Written by Guest Contributor Jackie Lee Morrison

Emma Pei Yin, author of When Sleeping Women Wake (Hachette Australia, 2025), has just been announced as the winner of the Debut Fiction category in the 2026 Indie Book Awards, the Australian independent bookseller awards coordinated by Leading Edge Books. It’s an incredible outcome for Pei Yin, not only as she’s the first Chinese-Australian author to win the category, but also thanks to the long-lasting popularity and interest in her debut novel — a rarity in the publishing world, which Pei Yin knows only too well as an ex-bookseller. 

“I finally feel seen,” she says. “It feels like booksellers have held When Sleeping Women Wake in their hands and said, ‘I see you,’ which has been validating after a long period of feeling very unseen as a woman of colour. It’s a real testament to not only the story of the book but also my own author’s story connecting with booksellers.”

Pei Yin found out she’d won the category while in Hong Kong recently at The Hong Kong International Literary Festival, where she’d been invited to speak at several events, including one at the prestigious Hong Kong Club, membership of which was famously exclusive to European men only until the 1970s.
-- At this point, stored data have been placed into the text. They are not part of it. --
Within HSE06, a (101)-oriented ThCr2Si2-type RbCo₂Se₂ surface (slab thickness = 11.0 Å) (remark: doubtful) is found to have a calculated band gap of 0.8 eV.
Lu substituting for Mg (LuMg) (4-fold site) in low-pressure magnesium boron nitride (1-in-24 replacement) was studied in HSE06 (remark: doubtful), where its net spin moment of the cell equals 0.000 μB and its largest spin moment on one atom equals 0.000 μB.
Within PET-OMAD-S (machine-learned potential), a (100)-oriented ZrSbSe surface (Immm) (slab thickness = 7.5 Å) is found to have a surface energy of 1.1 J/m2.
N substituting for O (site 1 of 3) in CaRuBi2O8 (P2/m) (1 in 16) was studied in r2SCAN, where its substitution energy equals 4.4 eV.
a (101̄0)-oriented MoCo₅ surface (P6̄2m) (slab thickness = 15.1 Å) was studied in HSE06, where its calculated band gap equals 0.0 eV.
Re substituting for Mo (ReMo) (site 2 of 2) in α-nickel molybdate (1-in-4 replacement) was studied in HSE06 (remark: doubtful), where its calculated widest gap near the Fermi level equals 2.959 eV, its calculated gap between filled and empty levels equals 0.000 eV, its net spin moment of the cell equals 7 μB and its largest spin moment on one atom equals 1.717 μB. Measurements on undoped NiMoO4 (monoclinic alpha-NiMoO4, C2/m) find a band gap of 2.35 eV (powder, UV-Vis absorption).
The neutral Ru vacancy (VRu) in RuFeTe₄ (P2/m) (pure-element reservoirs, 24-atom supercell) was studied in SevenNet-0 (machine-learned potential), where its formation energy equals 0.7 eV.
Au₃Ag₂Zn₂ (C2/m) was studied in MACE-MPA-0 (machine-learned potential) (remark: without LO-TO splitting), where its highest zone-center phonon equals 147 cm-1.
Mo substituting for Ta (MoTa) in TiTaIr₂ (P4/mmm) (1-in-8 replacement) was studied in vdW-DF-C09, where its density of states within about 0.4 eV of the Fermi level equals 0.669 states/eV per atom.
Within r²SCAN+rVV10+SOC, Sn substituting for In in In3Te4 (P-43m) (1 in 12) is found to have a density of states within about 0.4 eV of the Fermi level of 0.396 states/eV per atom.
a (110)-oriented SnCdSe₂ surface (P4/mmm) (slab thickness = 5.8 Å) was studied in r2SCAN (remark: doubtful: it includes the strain energy of another functional's geometry), where its surface energy equals 0.2 J/m2.
Within LDA, a (001)-oriented Pb₃S₂Se surface (Immm) (slab thickness = 12.7 Å) is found to have a calculated smallest direct gap of 0.977 eV.
Pt substituting for Ir (PtIr) in Ti₂Ir₂Au (P4/mbm) (1-in-12 replacement) was studied in r2SCAN, where its lattice constant a equals 7.375 Å, its lattice constant c equals 2.930 Å, its mean distance from the doped site to its 11 nearest neighbours equals 2.762 Å and its change in volume per atom equals 0.265 %.
a (100)-oriented MgLaY surface (I4mm) (slab thickness = 9.4 Å) was studied in PBEsol, where its density of states within about 0.2 eV of the Fermi level equals 1.277 states/eV per atom.
Al₅Si (P6̄2m) was studied in LDA, where its density of states within about 0.2 eV of the Fermi level equals 0.457 states/eV per atom.
The neutral Te vacancy (VTe) (site 2 of 2) in Zr₂Te (C2/m) (supercell of 36 atoms) was studied in r2SCAN, where its mean outward shift of the defect site's first shell of neighbours equals -0.018 Å and its largest shift of a host atom equals 0.137 Å.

Simulation summary

Crystal, Space group, Case, Functional, Remark, Result
β-Si3N4, P63/m, "P–P defect pair (P_Si–P_Si), charge -1, spin 1/2, about C1 symmetry, nucleus: P with 2 N at 1.73 to 1.76 Å, part of the defect and with the most spin", HSE06, this charge is never the stable one, Voronoi atomic spin population ρ 0.577 electrons; s-orbital spin population in the atom's PAW sphere 0.022 electrons; p-orbital spin population in the atom's PAW sphere 0.355 electrons; Nd↑ − Nd↓ in the atom's PAW sphere 0.012 electrons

“I was standing outside the JW Marriott, trying to get an Uber, when I got the text from my publisher. I started tearing up, and the valet thought I was upset because I couldn’t get a taxi!”

The award is the cherry on top of a busy year since When Sleeping Women Wake was released. Pei Yin has not only been working on her sophomore novel but also launched her own Asian book tour across Hong Kong and Singapore, spoke at the Canberra Writers Festival, had a sold-out workshop at the Riverina Readers Festival, and will be upcoming at the Newcastle Writers Festival, Northern Beaches Readers’ Festival, and Words on the Waves Writers Festival. She also expanded her editorial agency, yinfluence editorial, with plans to expand again later this year, and started the PoC-focused literary podcast Served With Rice which we co-host together with Vietnamese-Australian author Jacquie Pham (Those Opulent Days, Ultimo, 2024).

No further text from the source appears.